The roads are very windy so if your kids are prone to motion sickness plan plenty of stops and have some bags ready just in case.  

If you're driving in the west make sure you fill up the car when you can at bigger towns, there's not as many petrol stations as we are used to. 

If the kids are 8+ book them into a zip line at Penny Royal adventures in Launceston it's great fun and only $25.

There are loads of waterfalls around but my top two recommendations to tackle with the kids would be Hogarth falls in Strahan as it such an easy one for the kids to walk to and Liffey falls near Jackeys March and Deloraine because most of the 40 minute walk to the base of the falls can be done with a pram or wheelchair, only the last five minutes is stairs, and the falls are huge. 

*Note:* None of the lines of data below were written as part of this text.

Relaxed structures from a DFT study of the etch step (*Si)(*SiH)2SiF + HF(g) + NH3(g) → (*Si)(*SiH)SiF2 + *SiH2 + NH3(g) (HF breaking the Si-Si chain bond, with NH3 as the proton's relay) on Si(110), with one H on each top Si atom

They can include metastable forms, forms that only their symmetry keeps from distorting, and reference structures, such as a clean host or a free molecule. Many lattices were held, and may come from another functional. Learned potentials proposed many of the starting structures, and made any amorphous part.

A slab (2 F, 24 H and 60 Si atoms), relaxed in r2SCAN+rVV10 with the first 24 atoms held:
86
Lattice="11.531 0 0 0 10.8715 0 0 0 27.5" pbc="T T F"
H 0 0.874 6
H 3.844 0.874 6
H 7.687 0.874 6
H 1.922 3.203 6
H 5.766 3.203 6
H 9.609 3.203 6
H 0 6.31 6
H 3.844 6.31 6
H 7.687 6.31 6
H 1.922 8.639 6
H 5.766 8.639 6
H 9.609 8.639 6
Si 0 0 7.214
Si 3.844 0 7.214
Si 7.687 0 7.214
Si 1.922 4.077 7.214
Si 5.766 4.077 7.214
Si 9.609 4.077 7.214
Si 0 5.436 7.214
Si 3.844 5.436 7.214
Si 7.687 5.436 7.214
Si 1.922 9.513 7.214
Si 5.766 9.513 7.214
Si 9.609 9.513 7.214
Si 3.847 1.364 9.123
Si 7.687 1.36 9.13
Si 11.521 1.371 9.117
Si 1.923 2.713 9.125
Si 5.765 2.722 9.138
Si 9.602 2.724 9.124
Si 0.005 6.79 9.121
Si 3.848 6.79 9.134
Si 7.686 6.796 9.13
Si 9.616 8.146 9.119
Si 1.922 8.154 9.126
Si 5.765 8.153 9.123
Si 3.843 0.008 11.038
Si 11.516 0.034 11.041
Si 1.929 4.064 11.045
Si 9.604 4.075 11.046
Si 0.009 5.418 11.029
Si 7.684 5.429 11.047
Si 5.767 9.522 11.031
Si 9.618 9.5 11.032
Si 1.901 9.557 11.011
Si 7.704 10.854 11.037
Si 5.772 4.07 11.076
Si 3.839 5.426 11.056
Si 0.015 6.792 12.922
Si 3.792 6.862 12.91
Si 9.607 8.099 12.921
Si 1.883 8.222 12.921
Si 5.74 8.158 12.935
Si 3.85 1.342 12.976
Si 7.732 1.286 12.987
Si 0.008 1.406 12.962
Si 5.804 2.641 12.96
Si 1.959 2.745 12.993
Si 9.6 2.731 12.975
Si 7.645 6.78 12.965
Si 11.495 0.018 14.838
Si 0.011 5.446 14.835
Si 9.655 9.435 14.821
Si 1.953 4.137 14.896
Si 9.623 4.131 14.866
Si 7.671 5.456 14.914
Si 5.75 9.476 14.865
Si 1.888 9.576 14.851
Si 7.726 10.727 14.879
Si 3.85 10.852 14.885
Si 3.48 5.916 15.018
Si 6.201 3.621 15.055
H 4.787 5.802 15.707
H 2.749 6.943 15.805
F 7.129 2.637 15.923
F 4.876 3.525 15.957
H 0.001 6.332 16.039
H 9.713 8.572 16.04
H 3.865 0.857 16.092
H 11.445 0.858 16.073
H 1.95 3.297 16.128
H 9.685 3.281 16.089
H 7.663 6.315 16.134
H 5.723 8.573 16.056
H 1.809 8.751 16.088
H 7.819 0.554 16.182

The Truwanna Wildlife Sanctuary was definitely a highlight for the kids so it's well worth a visit. Try to be there at 1 PM for the tour.

If you are planning on visiting North West Tasmania it's definitely best to catch the Spirit of Tasmania and bring your own car, these areas are not accessible by public transport so you really need your own wheels. 

Many of the spots we visited we came across through Instagram and the lonely planet Tasmanian road trip book. Both were very handy for planning the trip, you'll find there is a lot less information on The West Coast attractions than of Hobart and surrounds so you do need to put in a little more ground work on Western Tasmanian holiday.

Be ready for any sort of weather and definitely have a good raincoat for everyone, the West Coast gets a lot of rain!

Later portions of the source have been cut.